President Joe Biden’s pick to run the Department of Health and Human Services, California’s Attorney General Xavier Becerra, faced a good deal of criticism from Senate Republicans during his confirmation hearing last week over his qualifications, his stance on abortion and several lawsuits he took part in recently.

During the hearing, South Dakota Republican Senator John Thune said that as California’s attorney general, Becerra “spent an inordinate amount of time and effort suing pro-life organizations, like the Little Sisters of the Poor,” a group of nuns whose ministry focuses on care for elders in poverty.

In his response Becerra said he “never sued the nun — any nuns.”

“I have taken on the federal government, but I’ve never sued any affiliation of nuns,” Becerra said. “And my actions have always been directed at the federal agencies.”

Facts First: This needs context.

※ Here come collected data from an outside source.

First-principles data

Calculations on SiF2N(CH3)2* → SiFN(CH3)2* + F* on the Si-terminated TaSi2(10-12) surface with harmonic transition-state theory on optB88-vdW//rev-vdW-DF2 (remark: the same calculation in rev-vdW-DF2 missed its lab check on barriers) yield a log10 of the forward rate coefficient in s⁻¹ at 200 °C of 0.9, a log10 of the forward rate coefficient in s⁻¹ at 300 °C of 3.0, a log10 of the forward rate coefficient in s⁻¹ at 400 °C of 4.5 and a 300 °C reverse rate constant per site at unit coverages, log10(k/s⁻¹) of 8.4.
With r2SCAN-D4//ωB97X-D3(BJ), we obtain for the gas-phase dissociation AlF2I → AlFI + F (remark: not checked against measurements) a bond dissociation energy at 0 K of 6.40 eV.
Calculations on perovskite SrTiO3 with 4 Sr replaced by Ba in a supercell of 8 formula units (single quasirandom supercell relaxed to zero stress, Cc, pseudocubic axes ordered a ≤ b ≤ c) with DFT (LDA) (remark: not checked against measurements; omits the quantum motion that keeps real SrTiO3 non-polar; includes local shifts around the defects) yield an average Ti polar off-centering along a of 0.041 Å, an average polar displacement of Ti along b of 0.041 Å and a site-averaged Ti polar displacement δc of 0.062 Å.
With PBEsol on HSE06 geometries, we obtain for Si-site Mg in β-silicon nitride (charge 0, spin 1, about Cs symmetry, nucleus: Si with 4 N at 1.72 to 1.73 Å, 4.12 Å from the atom with the most spin, mean of 3 alike) a N↑ − N↓ in the atom's Voronoi cell of 0.003 electrons.
Calculations on an In atom (with a share of the trapped electrons; neighbours O at 2.11, 2.14, 2.24, 2.29 and 2.31 Å; nearest metal In at 2.88 Å; 1.91 Å from the defect) at an O vacancy (charge 0; the missing O was bonded to 3 In; nearest metals In at 1.3 Å, In at 1.9 Å, In at 2.5 Å, In at 3.6 Å and In at 3.6 Å) in amorphous multicomponent oxide with In, Ga and Zn cations in a mole ratio of 10:1:1 with r2SCAN ΔSCF (remark: not checked against measurements; a learned potential made the glass; includes a lasting rearrangement of the glass) yield a ΔBE(In 3d) relative to the In mean in the defect-free film of -0.37 eV.
Calculations on the step in which adsorbed MoO2(CH3)I and adsorbed H react to give adsorbed MoO2I and adsorbed CH4 on Mo(110) with r2SCAN+rVV10//rev-vdW-DF2 (remark: the same calculation in rev-vdW-DF2 missed its lab check; the saddle is only one stage's, and another may be higher; DFT didn't follow the whole path) yield a barrier height from the separately adsorbed reactants of 0.75 eV.
Calculations on Ir growth on Ir(111) by thermal ALD with alternating pulses of Ir(C2H4)2(acac) and (CH3)2NNH2 (doses: 10 Pa for 2 s then 100 Pa for 10 s, with 5 s purges, acac: acetylacetonate) with a mean-field microkinetic model on optB88-vdW//rev-vdW-DF2 (worse than guessing on published processes) (remark: this model missed its lab check; the model has no sink for the precursor's carbon, so any that stays limits growth; self-limited growth, with solid C favoured) yield a net GPC (Ir, 300 °C) of 2.8 atoms/nm².
With r2SCAN-D4//ωB97X-D3(BJ), we obtain for the dissociation of NI2 into NI and I in the gas phase (remark: not checked against measurements) a bond dissociation energy at 0 K of 1.28 eV.
Calculations on a Li interstitial in Al3Li (space group Pm-3m) with PBEsol + transition-state theory with r2SCAN vibrations (remark: the same calculation in r2SCAN missed its lab check on diffusion in compounds) yield a base-10 logarithm of the defect diffusivity in cm²/s at 300 °C of -3.9.
Calculations on copper (Cu) (space group Fm-3m) (under uniaxial tension along [111], all other stress components relaxed) with DFT-r2SCAN (remark: past the first instability in r2SCAN) yield an interatomic distance for the most elongated Cu–Cu neighbor pair under 12.5% tensile strain of 2.725 Å, an interatomic distance for the most elongated Cu–Cu neighbor pair under 15% tensile strain of 2.767 Å, an interatomic distance for the most elongated Cu–Cu neighbor pair under 17.5% tensile strain of 2.810 Å, an interatomic distance for the most elongated Cu–Cu neighbor pair under 18.1% tensile strain of 2.820 Å, an interatomic distance for the most elongated Cu–Cu neighbor pair under 18.8% tensile strain of 2.831 Å and an interatomic distance for the most elongated Cu–Cu neighbor pair under 20% tensile strain of 2.853 Å.
Calculations on interstitial Cl in Al2Lu (space group Fd-3m) with DFT-PBEsol (remark: not checked against measurements) yield a formation energy above that of the most favorable Cl site, at the Al-rich extreme where the formation energy of a native defect falls to zero of 1.96 eV, a formation energy above that of the most favorable Cl site, at the Lu-rich extreme where the formation energy of a native defect falls to zero of 1.48 eV and a relative formation energy of Cl (most stable site = 0) at chemical potentials midway between the two limits of 0.97 eV.
Calculations on the reaction O-H* + SiHCl3 → O-SiHCl2* + HCl on methyl-functionalized amorphous SiO2 (model of SiOCH) with 2.8 Si-CH3/nm² and 1.4 OH/nm² (cell footprint 1.45 nm²) with r2SCAN+rVV10 (remark: not checked against measurements; one patch of a glass that a learned potential made; the slab may have a lower form) yield a reaction energy with the products still adsorbed, referenced to the separated reactants of -0.68 eV, a reaction energy including product desorption, relative to the separated reactants of -0.45 eV and a gaseous product desorption energy of 0.23 eV.
With DFT-HSE06, we obtain for O-site Cl in baddeleyite (zirconia) (charge 0, spin 1/2, on the O site with 3 Zr at a mean 2.09 Å, about C1 symmetry, nucleus: Zr with 7 O at 2.03 to 2.32 Å, 4.02 Å from the atom with the most spin) (remark: hardly checked against measurements for such a metal; the orbital term is left out, and may be large; the isotropic part lacks core polarization) an axial hyperfine parameter b of ⁹¹Zr (defined by A∥ = a + 2b) of 0.80 MHz.
Calculations on the gas-phase oxidative addition RhCl(CO) + SiH2Cl2 → Rh(SiH2Cl)Cl2(CO) with CCSD(T)//ωB97X-D3(BJ) (remark: the same calculation in ωB97M-V missed its lab check on activation energies; a lower saddle may exist; its basis overbinds saddles with such heavy atoms, so the barrier is probably too low) yield a relative enthalpy ΔH of the singlet TS in step 2 of 2 at 298 K (separated reactants as zero) of -81.3 kJ mol⁻¹.
With RPBE on r2SCAN geometries, we obtain for substitutional platinum on an titanium site in a-Ti42C17N41 (mean of the per-site values) (remark: not checked against measurements; a learned potential made the glass) a substitutional formation energy referenced to bulk Pt and bulk Ti of 3.85 eV.
With rev-vdW-DF2, we obtain for CH3NH adspecies on the Si termination of NbSi2(10-12) (remark: this method missed its lab check) a formation energy taking CH4(g), NH3(g) and H2(g) as reference states of -0.43 eV.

Becerra along with several other state attorneys general did not originally file a lawsuit against a group of nuns, but did sue the federal government over a rule designed to exempt groups like the Little Sisters of the Poor from the 2011 mandate that required employers to cover contraceptives for their employees. The nuns were later permitted to join the federal government as defendants in the case.

In 2017, the Trump administration expanded exemptions for the Obama-era mandate which required employers to provide healthcare plans that cover contraceptives. Under the new rule employers who held moral or religious objections to contraceptive coverage were exempt from the mandate.

Instead, the Trump administration said those employees would be able to get contraceptives through the Title X family planning program, which provides funds for several services related to reproductive health.

A lawsuit against the new rule was filed in 2017 by California, which was joined later by four more states.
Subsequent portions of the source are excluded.